Prompt>
Please list the different nouns that come directly after the word "hydrogen" in the document section on hydrogen in refineries below, giving each noun once and ignoring capitalization.

Document section>
+-------+

Despite the advantages of the green production routes of hydrogen, they are still in development and poor attractive to the most part of the refiners, in the current scenario the refiners to look for more efficient operations aiming to optimize the hydrogen balance the refining hardware as well as apply CO2 capture technologies (the blue route), in this sense an attractive alternative is to apply technologies capable to recovery hydrogen from refinery off-gases and apply control strategies capable to minimize the hydrogen losses to flare system.

           As exposed above the hydrogen generation is a key matter to refiners, and refineries that rely on Catalytic Reforming units apply the hydrogen produced in this process unit to compose a relevant part of the hydrogen network becoming an important internal source of hydrogen. In some markets, where the demand by petrochemicals is lower, the main relevance of the catalytic reforming to the refining hardware is the hydrogen generation against the production of light aromatics. Figure 9 presents an example of hydrogen network in a crude oil refinery with high hydroprocessing capacity.

Figure 9 – Example of Hydrogen Network to a Crude Oil Refinery (LAFLEUR, 2017)

           In refineries with bottlenecked hydrogen generation units, the hydrogen from catalytic reforming units is fundamental to ensure the compliance with the current quality and environmental regulations, becoming a fundamental enabler to profitable and reliable operations of the refining hardware. Nowadays, it’s not uncommon to find refiners operating catalytic reforming units with the main objective to hydrogen generation, especially to refiners that operates with octane giveaway in the gasoline pool.

+-------+

Supplied data>
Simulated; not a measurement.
{"formula": "FeSi", "space_group": "Pm-3m", "property": "Bader charges", "method": {"name": "r²SCAN, with Bader's analysis of the density", "program": "our DFT code", "known_error": "In our tests on over 100 crystals, our DFT code's and VASP's mean charges of an element differed by 0.01 e in the median, and by about 0.3 e at most, in perchlorates, where our DFT code's match a calculation with all the electrons."}, "notes": ["A Bader charge is not an oxidation state: in a salt it's usually smaller, and in an alloy it also counts how the atoms share the space.", "Our own script averages the atoms' charges, and gives any maximum of the density on a bond between two like atoms of a non-metal or metalloid to those atoms.", "Electrons between the atoms, as in an electride, count as an atom's unless the density has a maximum there.", "The remaining notes are on the crystal's structure and ground state.", "r²SCAN puts the magnetic metals Cr, Fe and Co too low in energy beside many of their compounds, so one that has been made can seem unstable, most of all where that element is among its competing phases."], "values": {"mean_charges_e": {"Fe": -0.55, "Si": 0.55}, "mean_basin_volumes_Å3": {"Fe": 10.8, "Si": 9.5}}, "structure": {"cell": {"a": 2.727}, "sites": [["Fe", "1a", 0, 0, 0], ["Si", "1b", 0.5, 0.5, 0.5]], "relaxed_in": "r²SCAN", "starting_structure": "a calculated one from the Materials Cloud three-dimensional crystals database, as copied in the data set Massive Atomic Diversity"}, "ground_state": {"method": "r²SCAN", "program": "our DFT code", "energy_above_hull_meV_per_atom": 6, "magnetic_order": "none"}, "notes_on_the_results": {"notes": ["The remaining notes are on the crystal's structure and ground state.", "The crystal lies 6 meV per atom above another structure of this formula, one from the Materials Project in space group P2_13."]}, "run_times": {"this_property": ["Our DFT code, r²SCAN single point with Bader charges (2 atoms, 9,826 k-points): 12 s on 4 vCPUs (AMD EPYC)."]}}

+-------+

Problem solution>
- balance
- losses
- generation
- network